The NSW Institute of Teachers’ Professional Teaching Standards, ensures teachers are communicating effectively with their students through:
Element 4; Aspect 4.1.2 Demonstrate a range of questioning techniques designed to support student learning.
Blooms Taxonomy looks at questioning as categories in relation level of thinking that is required to answer, ranging from low order to high order. During the 1990’s Lorin Anderson, revised Bloom’s original Taxonomy and relisted the categories as follows:
|Category:||The student will:|
|Understand||Explain concepts or ideas|
|Apply||Use the new knowledge in another situation|
|Analyse||Differentiate between items that form a whole|
|Evaluate||Justify a decision or a course of action|
|Design||Create new products, ideas or ways of seeing things.|
(Alford, G., Herbert, P. & Frangenheim, E. 2006. pp176-224)

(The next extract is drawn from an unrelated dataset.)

an ML model of a dielectric-dependent hybrid+SOC gives the PbHfO₃–LaAl₀.₂₅Lu₀.₇₅O₃ heterointerface, strained to PbSnO₃ (001) (remark: this method failed a lab check) an electron barrier from the first layer into the second of 2.7 eV.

- Hf$_{2}$Ir$_{2}$In$_{3}$Cr (Cm, monoclinic): ML-r2SCAN estimated band-gap energy 0.0 eV
- ZrO$_{2}$ with a crystalline Ir$_{3}$Zr metal gate, with 2 O/nm² at the interface: ML-r2SCAN (remark: a learned potential made the glass) unrelaxed W$_{sep}$ 3.9 J/m^2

Too often or not teachers are keeping the level of questions they are asking their students toward the lower level order. We as teachers need to be aiming toward progressing and challenging our students through their learning. The use of higher order questions will enable us to achieve this. It can be quiet difficult to think of these higher order questions on demand or on the spot, so to ensure we do ask these question to our students, it is essential we plan for them.
On my recent visit to my placement school, I have noticed my colleague teacher implementing the different categories of Blooms Taxonomy. She generally starts with the lower order questions and moves toward the higher order questions. An example of this is through the student’s recent research assignment on explorers. There were a range of questions throughout the assignment; some involved simply identifying different facts, explaining concepts etc. One question in the assignment asked the students to discuss the habits of mind their explorer adopted during their expedition. The teacher explained to me, this question would test the students; some would really excel in this section and some would leave it blank. My colleague teacher continued by saying some of the students within the class would struggle with answering this question as you cannot necessarily type the question into Google to obtain the answer; they have to think of it themselves. This is agreed by Barry, K. & King, L. (1998) when stated ‘A higher cognitive level question involves some independent thinking by students’. (p.145)“Good teaching is more a giving of right questions than a giving of right answers.”–Josef Albers
Alford, G., Herbert, P. & Frangenheim, E. (2006). Bloom’s Taxonomy Overview. In Innovative Teachers’ Companion, (pp 176 – 224). ITC Publications.
Barry, K. & King, L. (1998) Developing instructional skills. In Beginning Teaching and Beyond, (3rd Ed), (pp.144-167). Social Science Press.